→ **TASK PROMPT**:
Restate the data below word for word, keeping each line intact.
↓↓↓
LaCoO2 (R-3m) by r2SCANh => calculated least direct gap 2.23 eV, density 5.26 g/cm³
Cu2CdSiS4 (Pmn21) by r2SCAN => density 4.30 g/cm³, energy above competing phases -17 meV/atom, cohesive energy 3.81 eV/atom; vs measured: density 4.2621 g/cm³ (low-temperature, orthorhombic, X-ray density)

HSE06@PBE predicts that a (110) slab of stishovite (SiO$_2$) (P4$_2$/mnm, no. 136) (t$_{film}$ = 11.8 Å) has an IP of 9.34 eV. Experiment gives SiO2 (amorphous) an ionisation energy of 9.4 eV.
PBEsol predicts that the (11-20) surface of MgCdTe2 (R3m) (6.9 Å film) has an IP of 5.48 eV.
PBEsol gives a (110) slab of chalcopyrite CuAlS$_2$ (t$_{film}$ = 7.5 Å) an IP of 5.57 eV.
LDA gives a (010) slab of ordered Ge$_{0.5}$Si$_{0.5}$O$_2$ (P2$_1$/c, no. 14) (t$_{film}$ = 8.6 Å) an IP of 8.73 eV.
PW91 predicts that a (010) slab of ordered Ga$_{0.4}$Al$_{0.6}$As$_{0.4}$Sb$_{0.6}$ (Cm, no. 8) (t$_{film}$ = 6.4 Å) has an IP of 4.88 eV.
HSEsol gives a (100) slab of ZrO$_2$ (P4$_2$/nmc, no. 137) (t$_{film}$ = 8.9 Å) an IP of 6.13 eV.
LDA predicts that a two-dimensional crystal of epsilon-InSe (3 layers thick) has an IP of 5.70 eV.
LDA gives a two-dimensional crystal of WO$_2$F$_2$ an IP of 9.04 eV.
PBE gives a (110) slab of sphalerite (ZnS) (t$_{film}$ = 17.1 Å) an IP of 6.02 eV. In the lab, the (110) surface of ZnS (F-43m) shows an ionisation energy of 7.5 eV ((110) face, photoemission).
LAK predicts that the (10-11) surface of BaCd2P2 (P-3m1) (3.4 Å film) has an IP of 4.05 eV.
revPBE predicts that the (100) surface of HfO2 (P42/nmc) (7.2 Å film) has an IP of 5.72 eV.
PBE gives a (010) slab of ordered In$_{0.5}$Ga$_{0.25}$Al$_{0.25}$As (Cm, no. 8) (t$_{film}$ = 8.4 Å) an IP of 5.04 eV.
↑↑↑
→ **EXERCISE RESULT**:
LaCoO2 (R-3m) by r2SCANh => calculated least direct gap 2.23 eV, density 5.26 g/cm³
Cu2CdSiS4 (Pmn21) by r2SCAN => density 4.30 g/cm³, energy above competing phases -17 meV/atom, cohesive energy 3.81 eV/atom; vs measured: density 4.2621 g/cm³ (low-temperature, orthorhombic, X-ray density)

HSE06@PBE predicts that a (110) slab of stishovite (SiO$_2$) (P4$_2$/mnm, no. 136) (t$_{film}$ = 11.8 Å) has an IP of 9.34 eV. Experiment gives SiO2 (amorphous) an ionisation energy of 9.4 eV.
PBEsol predicts that the (11-20) surface of MgCdTe2 (R3m) (6.9 Å film) has an IP of 5.48 eV.
PBEsol gives a (110) slab of chalcopyrite CuAlS$_2$ (t$_{film}$ = 7.5 Å) an IP of 5.57 eV.
LDA gives a (010) slab of ordered Ge$_{0.5}$Si$_{0.5}$O$_2$ (P2$_1$/c, no. 14) (t$_{film}$ = 8.6 Å) an IP of 8.73 eV.
PW91 predicts that a (010) slab of ordered Ga$_{0.4}$Al$_{0.6}$As$_{0.4}$Sb$_{0.6}$ (Cm, no. 8) (t$_{film}$ = 6.4 Å) has an IP of 4.88 eV.
HSEsol gives a (100) slab of ZrO$_2$ (P4$_2$/nmc, no. 137) (t$_{film}$ = 8.9 Å) an IP of 6.13 eV.
LDA predicts that a two-dimensional crystal of epsilon-InSe (3 layers thick) has an IP of 5.70 eV.
LDA gives a two-dimensional crystal of WO$_2$F$_2$ an IP of 9.04 eV.
PBE gives a (110) slab of sphalerite (ZnS) (t$_{film}$ = 17.1 Å) an IP of 6.02 eV. In the lab, the (110) surface of ZnS (F-43m) shows an ionisation energy of 7.5 eV ((110) face, photoemission).
LAK predicts that the (10-11) surface of BaCd2P2 (P-3m1) (3.4 Å film) has an IP of 4.05 eV.
revPBE predicts that the (100) surface of HfO2 (P42/nmc) (7.2 Å film) has an IP of 5.72 eV.
PBE gives a (010) slab of ordered In$_{0.5}$Ga$_{0.25}$Al$_{0.25}$As (Cm, no. 8) (t$_{film}$ = 8.4 Å) an IP of 5.04 eV.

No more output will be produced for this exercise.